## REQUIRED WORK
Give again, word for word, every line below from the one that has "PET-OMAD-S (machine-learned potential)" through the one that has "tetragonal CuInSe2(103) grown", both included, and no others.

-------

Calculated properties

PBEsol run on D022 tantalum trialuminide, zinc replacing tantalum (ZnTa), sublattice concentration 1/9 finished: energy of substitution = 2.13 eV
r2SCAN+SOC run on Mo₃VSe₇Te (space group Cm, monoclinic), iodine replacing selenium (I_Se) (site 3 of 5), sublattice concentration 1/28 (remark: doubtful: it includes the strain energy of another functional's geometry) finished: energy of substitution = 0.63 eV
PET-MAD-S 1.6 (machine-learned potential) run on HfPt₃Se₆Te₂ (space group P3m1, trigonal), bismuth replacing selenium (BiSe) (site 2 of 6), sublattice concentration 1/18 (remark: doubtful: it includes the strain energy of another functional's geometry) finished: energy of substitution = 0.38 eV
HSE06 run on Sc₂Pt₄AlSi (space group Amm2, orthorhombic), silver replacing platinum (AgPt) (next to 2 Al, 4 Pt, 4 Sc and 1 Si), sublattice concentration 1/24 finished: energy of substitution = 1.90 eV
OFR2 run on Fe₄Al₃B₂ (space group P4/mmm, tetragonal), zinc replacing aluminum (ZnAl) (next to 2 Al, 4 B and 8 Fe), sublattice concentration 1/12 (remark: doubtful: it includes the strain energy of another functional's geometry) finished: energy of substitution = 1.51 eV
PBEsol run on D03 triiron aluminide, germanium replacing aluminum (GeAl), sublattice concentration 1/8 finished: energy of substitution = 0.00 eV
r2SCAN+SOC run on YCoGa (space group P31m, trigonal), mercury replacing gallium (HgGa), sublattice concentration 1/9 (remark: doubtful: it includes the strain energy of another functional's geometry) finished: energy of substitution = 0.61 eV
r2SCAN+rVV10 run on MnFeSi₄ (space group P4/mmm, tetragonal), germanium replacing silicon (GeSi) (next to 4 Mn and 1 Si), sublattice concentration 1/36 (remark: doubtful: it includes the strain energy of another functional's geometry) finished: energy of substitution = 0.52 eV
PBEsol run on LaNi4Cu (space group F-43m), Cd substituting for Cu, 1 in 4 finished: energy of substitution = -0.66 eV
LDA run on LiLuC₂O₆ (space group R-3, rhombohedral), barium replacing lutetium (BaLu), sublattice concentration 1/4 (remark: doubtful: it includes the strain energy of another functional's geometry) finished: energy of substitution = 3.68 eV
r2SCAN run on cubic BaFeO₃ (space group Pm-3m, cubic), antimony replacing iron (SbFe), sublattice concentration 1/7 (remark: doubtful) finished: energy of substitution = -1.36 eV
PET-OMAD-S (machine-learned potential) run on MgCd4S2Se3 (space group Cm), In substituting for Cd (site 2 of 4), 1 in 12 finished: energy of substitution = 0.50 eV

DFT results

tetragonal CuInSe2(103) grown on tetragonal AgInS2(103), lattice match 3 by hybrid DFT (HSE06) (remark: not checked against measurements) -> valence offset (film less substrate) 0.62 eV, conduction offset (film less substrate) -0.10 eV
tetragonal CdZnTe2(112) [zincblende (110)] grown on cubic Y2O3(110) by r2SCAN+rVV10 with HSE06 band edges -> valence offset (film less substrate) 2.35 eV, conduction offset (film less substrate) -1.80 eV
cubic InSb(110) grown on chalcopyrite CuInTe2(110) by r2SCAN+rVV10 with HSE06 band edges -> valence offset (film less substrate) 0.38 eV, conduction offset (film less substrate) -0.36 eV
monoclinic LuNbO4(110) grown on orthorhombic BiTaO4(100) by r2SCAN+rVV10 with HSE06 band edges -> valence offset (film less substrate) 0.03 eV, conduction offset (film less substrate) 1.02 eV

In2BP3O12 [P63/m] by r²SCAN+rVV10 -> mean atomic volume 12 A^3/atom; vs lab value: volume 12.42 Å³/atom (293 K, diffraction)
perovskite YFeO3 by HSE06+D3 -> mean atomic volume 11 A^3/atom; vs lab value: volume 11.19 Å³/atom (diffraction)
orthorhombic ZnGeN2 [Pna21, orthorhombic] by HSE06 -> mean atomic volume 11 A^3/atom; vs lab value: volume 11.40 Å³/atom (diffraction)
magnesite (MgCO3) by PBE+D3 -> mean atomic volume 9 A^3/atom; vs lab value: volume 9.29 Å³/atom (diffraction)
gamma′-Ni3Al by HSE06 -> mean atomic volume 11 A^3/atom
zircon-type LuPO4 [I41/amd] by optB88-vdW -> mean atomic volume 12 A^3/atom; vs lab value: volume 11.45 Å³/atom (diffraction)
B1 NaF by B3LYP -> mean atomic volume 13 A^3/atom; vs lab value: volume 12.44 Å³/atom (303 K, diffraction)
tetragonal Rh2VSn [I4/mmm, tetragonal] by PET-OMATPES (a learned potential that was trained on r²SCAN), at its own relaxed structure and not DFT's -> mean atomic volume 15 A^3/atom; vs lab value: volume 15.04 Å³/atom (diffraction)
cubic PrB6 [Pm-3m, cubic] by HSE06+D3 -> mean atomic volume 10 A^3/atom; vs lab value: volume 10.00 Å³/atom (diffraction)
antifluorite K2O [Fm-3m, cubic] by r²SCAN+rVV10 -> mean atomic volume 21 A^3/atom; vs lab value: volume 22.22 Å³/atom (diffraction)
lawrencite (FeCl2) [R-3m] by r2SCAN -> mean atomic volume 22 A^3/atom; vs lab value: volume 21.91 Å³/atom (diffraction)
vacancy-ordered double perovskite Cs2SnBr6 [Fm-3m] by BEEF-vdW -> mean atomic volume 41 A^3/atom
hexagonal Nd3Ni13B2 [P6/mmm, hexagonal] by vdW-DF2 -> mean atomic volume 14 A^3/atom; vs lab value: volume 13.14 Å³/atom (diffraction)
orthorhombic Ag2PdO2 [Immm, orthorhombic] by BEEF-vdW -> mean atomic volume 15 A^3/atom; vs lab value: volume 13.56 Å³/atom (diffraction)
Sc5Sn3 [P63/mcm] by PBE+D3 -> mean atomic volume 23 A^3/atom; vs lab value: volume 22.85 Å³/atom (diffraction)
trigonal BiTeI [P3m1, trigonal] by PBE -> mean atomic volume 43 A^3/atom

-------

## WORKED SOLUTION
PET-OMAD-S (machine-learned potential) run on MgCd4S2Se3 (space group Cm), In substituting for Cd (site 2 of 4), 1 in 12 finished: energy of substitution = 0.50 eV

DFT results

tetragonal CuInSe2(103) grown on tetragonal AgInS2(103), lattice match 3 by hybrid DFT (HSE06) (remark: not checked against measurements) -> valence offset (film less substrate) 0.62 eV, conduction offset (film less substrate) -0.10 eV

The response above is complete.